Sorting Sophistication:

ORDER BY performance depends heavily on index design and memory management
Custom sort orders enable business-specific data presentation
Combining filtering and sorting requires integrated optimization strategies
Database-specific features can dramatically improve performance for complex queries

Production-Ready Practices:

Always consider NULL value implications in filter conditions
Design indexes to match your most common filtering and sorting patterns
Use execution plan analysis to verify optimization assumptions
Test edge cases and boundary conditions thoroughly

Next Steps for Advanced Mastery:

Window Functions: Learn PARTITION BY, ROW_NUMBER(), and RANK() for sophisticated analytical queries
Advanced Joins: Master complex join patterns including lateral joins, recursive CTEs, and set operations
Query Performance Tuning: Dive deeper into execution plans, statistics management, and database-specific optimization features
Data Architecture: Understand how filtering and sorting strategies fit into larger data pipeline and warehouse design

The techniques you've learned here form the foundation for virtually every advanced SQL operation.
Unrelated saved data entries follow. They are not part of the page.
First-principles data

* GaN, Si_{Ga}-V_{Ga} complex, charge 0, spin 1, about C1 symmetry, nucleus: Ga with 4 N at 1.91 to 1.99 Å, 5.15 Å from the atom with the most spin: r²SCAN on HSE06 geometries (remark: the ground state is unsure) quadrupole coupling eQVzz/h of ⁶⁹Ga -14.8 MHz, net spin on the atom (in its Voronoi cell) -0.007 electrons
* monoclinic HfO2, point defect Ir_{Hf}: DD-RSH-CAM (remark: a further charge may be stable) lowest stable charge -3 e
* a-In-Ga-O (cation ratio In:Ga = 1:5), O atom (bonded to 2 In and 1 Ga; 2.84 Å from the defect) at an O vacancy holding one H (charge +1; as H on metal; the missing O was bonded to 1 In and 3 Ga; nearest metals Ga at 2.0 Å, In at 2.3 Å, Ga at 2.4 Å, Ga at 2.9 Å and In at 3.6 Å): DFT (r2SCAN) (remark: such values missed their lab check; a learned potential made the glass) quadrupole coupling C_Q of ¹⁷O 4.88 MHz, field-gradient asymmetry η 0.50
* a shorted capacitor of polar (Pca21) ZrO2 (001) between Ta-ended TaN(111) electrodes, 8 cation planes thick, rock-salt TaN strained to fit the film, abrupt single-domain model, polarization counted from cubic fluorite: PBEsol on r²SCAN+rVV10 geometries (remark: the same calculation in HSE06 missed its lab check; an electrode reconstructed) electron barrier (interface that the polarization points away from) 0.72 eV, electron barrier (interface that the polarization points toward) 1.23 eV, hole barrier (interface that the polarization points away from) 3.14 eV, hole barrier (interface that the polarization points toward) 2.62 eV
* electron-impact ion-pair formation from gas-phase NbF4 giving NbF3⁺ and F⁻: PBE0-D3(BJ)//ωB97X-D3(BJ) (remark: not checked against measurements) thermochemical threshold energy at 0 K 10.72 eV
* interstitial hydrogen in amorphous indium zinc oxide (In:Zn = 2:1), structure 5, 168 atoms per cell: r²SCAN + transition-state theory (remark: a learned potential made the glass; the activation energy is too high, to judge by measurements) log10 of the defect's diffusivity in cm²/s (charge +1, at 100 °C) -18.6, log10 of the defect's diffusivity in cm²/s (charge +1, at 200 °C) -15.0, log10 of the defect's diffusivity in cm²/s (charge +1, at 300 °C) -12.7, log10 of the defect's diffusivity in cm²/s (charge +1, at 400 °C) -11.0
* SiCl2 adsorbed on Ni/Si-terminated NiSi(010) (axes b < a < c): rev-vdW-DF2 shortest bond from adsorbate Cl to surface Ni 2.46 Å, shortest bond from adsorbate Si to surface Si 2.33 Å, longest Cl-Si bond length within the adsorbate 2.16 Å
* CH2C(O)CHC(O)O(ads) → CH2C(CH)O(ads) + CO2(ads) on Cu(111): rev-vdW-DF2 C-C distance in the transition state (breaking bond) 2.22 Å, magnitude of the transition state's imaginary frequency (rigid slab) 276 cm-1, net Bader charge on the adsorbate in the transition state -1.25 e, zero-point correction to the forward barrier -0.08 eV
* polar o-phase (Pca21) ZrO2 (111) film with 5 layers of metal ions and vacuum on both sides, polarization along c, fluorine substituted for oxygen 2:1 on both surfaces, 2 O replaced per surface per 46 Å² cell: r²SCAN+rVV10 (remark: not checked against measurements; includes the effect of the field from its faces' net charge; it may have no barrier to the lower form; only metastable) excess stress per face along the cell's 7.17 Å edge (positive if tensile) -0.47 N/m, excess stress per face perpendicular to the cell's 7.17 Å edge (positive if tensile) 0.97 N/m, magnitude of the shear excess stress per face along the cell's 7.17 Å edge 0.53 N/m
* wurtzite ZnO (P63mc), S on O's site, neutral, 1e20 defects/cm³, averaged over directions: PBEsol (partly with r²SCAN force constants) + T-matrix and Boltzmann transport (remark: the same calculation in r2SCAN missed its lab check) lattice thermal conductivity at 300 K (free paths limited by boundaries to 20 nm) 9.29 W/(m K), lattice thermal conductivity at 300 K (free paths limited by boundaries to 100 nm) 17.3 W/(m K), lattice thermal conductivity at 300 K (free paths limited by boundaries to 1000 nm) 27.8 W/(m K)
* C/O co-substituted wurtzite-type Al0.75Sc0.25N with anion fractions x_C = 4.17% and x_O = 4.17%, relaxed lattice parameters and positions (zero stress), one Al36Sc12C2N44O2 SQS, no configurational averaging: r²SCAN+rVV10 volume per cation site 22.45 Å³, c/a ratio 1.529, mean internal parameter u 0.3967
* substitutional tungsten (W_Ga) near the interface in an amorphous Al2O3-on-InGaZnO4 stack, both layers amorphous, distance from interface 1 into the amorphous InGaZnO4: 0.5 Å: HISS (remark: one site in one model; one charge is only metastable; the glass itself may hold the carrier; includes a wider rearrangement of the stack; the same calculation in HSE06 missed its lab check) transition level above valence band of amorphous InGaZnO4 (+3/+2) 4.31 eV
* gas-phase reaction HfCpCl3 + Si(OCH3)(OSiH3)3 → Hf(OSi(OSiH3)3)Cl3 + cyclo[CH(CH3)CHCHCHCH], second reactant: a molecular model of a methoxy group; surface modeled: silica: ωB97M-V//ωB97X-D3(BJ) (remark: not checked against measurements) reaction enthalpy at 298 K -45.5 kJ/mol, Gibbs energy of reaction at 100 °C and 1 bar -34.3 kJ/mol, Gibbs energy of reaction at 200 °C and 1 bar -31.7 kJ/mol, Gibbs energy of reaction at 300 °C and 1 bar -29.2 kJ/mol, Gibbs energy of reaction at 400 °C and 1 bar -26.7 kJ/mol
* neutral B atom interacting with a neutral V atom in vacuum, lowest-energy electronic solution found, vs. two non-interacting atoms: scalar-relativistic Hartree-Fock (remark: not checked against measurements) interaction energy (1.4 Å apart) 4.500 eV, interaction energy (1.5 Å apart) 3.117 eV, interaction energy (1.6 Å apart) 1.916 eV
* gaseous SeMe(NHMe), name: methyl(methylamido)selenium: PBE0-D3(BJ)//ωB97X-D3(BJ) (remark: not checked against measurements; the ion is at best metastable) adiabatic electron affinity (the anion is in loosely held pieces) -0.03 eV, anion vertical detachment energy (the anion is in loosely held pieces) 2.12 eV
* ruthenium incorporated on the aluminum sublattice at the 35.4° asymmetric Σ27 boundary joining the (1 -4 1) and (-11 -4 5) faces of two CsCl-type RuAl grains, antisite coverage 1.77 atoms/nm², most stable arrangement identified: PBEsol + Landauer transport (remark: the same calculation in r2SCAN missed its lab check on pure metals' clean boundaries; includes any change in the boundary's own structure; without spin, though a magnetic state lies lower) specific resistance added to the clean boundary's 0.19 fΩ m²
* neutral P atom interacting with a neutral Ca atom in vacuum, spin-polarized (unrestricted), lowest state found: scalar-relativistic r²SCAN net number of unpaired spins (0.45 Å apart) 1, net number of unpaired spins (0.5 Å apart) 1, net number of unpaired spins (0.6 Å apart) 1, net number of unpaired spins (0.7 Å apart) 1, net number of unpaired spins (0.8 Å apart) 5, net number of unpaired spins (0.9 Å apart) 1
* wurtzite AlN (P63mc), Ba on Al's site: hybrid DFT (HSE06) distance from the Ba atom to its nearest neighbour, N (charge +2) 2.34 Å, displacement of the Ba atom from the lattice site (charge +2) 0.15 Å, distance from the Ba atom to its nearest neighbour, N (charge +1) 2.33 Å, displacement of the Ba atom from the lattice site (charge +1) 0.18 Å, distance from the Ba atom to its nearest neighbour, N (charge 0) 2.36 Å, displacement of the Ba atom from the lattice site (charge 0) 0.16 Å
* methylated amorphous SiO2 with 2.8 Si-CH3/nm² and 1.4 OH/nm² (model of SiOCH), reaction O-H* + SiH3(NSi2H6) → O-SiH2(NSi2H6)* + H2, 1.45 nm² periodic slab model: r²SCAN+rVV10 (remark: this method missed its lab check on barriers; one patch of a glass that a learned potential made; the slab may have a lower form) activation barrier (from the adsorbed state) 1.42 eV, transition-state energy (relative to the separated reactants) 0.89 eV
* bare Ru(0001), reaction Hf(NMe2)4 → C8H23HfN4* + H* (by C-H scission; Hf(NMe2)4 = tetrakis(dimethylamido)hafnium) at a full inhibitor layer of acetylacetone (enol) (bound by Hacac → C5H7O2* + ½ H2; 2.5 per nm²), 1.57 nm² cell: r²SCAN+rVV10 (remark: not checked against measurements; the inhibitors move aside, over an unknown barrier) transition-state energy (relative to the separated reactants) 0.07 eV, activation barrier (from the adsorbed state) 1.05 eV, shift of the transition-state energy by the inhibitor (inhibited less uninhibited surface, each at its best site) 3.64 eV, reaction energy (from the separated reactants to the adsorbed products) -0.69 eV
* Ge substituting for one Al atom at a depth of 4.7 Å in Al-terminated θ-CuAl2(001): RPBE on rescaled rev-vdW-DF2 geometries (remark: the same calculation in rev-vdW-DF2 missed its lab check on pure metals; not fully relaxed; run without spin, though it may be magnetic) substitution energy (Ge taken from solid Ge, Al returned to solid Al) 0.50 eV
* O adsorbed on clean Rh(100), coverage 7.0 nm⁻², in-plane supercell area: 1.15 nm2: r²SCAN+rVV10 (remark: its electronic state is in doubt; this method missed its lab check on level shifts) work function 5.78 eV, change in work function from the unmodified surface 0.57 eV
* gaseous (CH3)3CNH2, at 10 Pa with 100 Pa N2 as the bath gas: unimolecular rate theory on CCSD(T)//PBE0-D3(BJ) (remark: the same calculation in ωB97M-V missed its lab check on main-group rates) log10 of an upper bound on the total one-step unimolecular decomposition rate in s⁻¹ (100 °C) -27.6, log10 of an upper bound on the total one-step unimolecular decomposition rate in s⁻¹ (200 °C) -18.3, log10 of an upper bound on the total one-step unimolecular decomposition rate in s⁻¹ (300 °C) -11.8, log10 of an upper bound on the total one-step unimolecular decomposition rate in s⁻¹ (400 °C) -7.1, temperature at which an upper bound on the total one-step unimolecular decomposition rate reaches 0.01 s⁻¹ 560 °C
* fragmentation pathway [SOBr]⁺ → SO + [Br]⁺ (gas phase): ωB97M-V//ωB97X-D3(BJ) (remark: not checked against measurements) dissociation energy at 0 K 4.07 eV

Whether you're building real-time analytics dashboards, processing massive data pipelines, or creating sophisticated business intelligence reports, these filtering and sorting patterns will be your daily tools.

Practice these concepts with your own datasets, paying particular attention to performance characteristics and edge case handling. The difference between competent and expert SQL practitioners lies not in knowing more functions, but in deeply understanding how these fundamental operations behave under real-world conditions.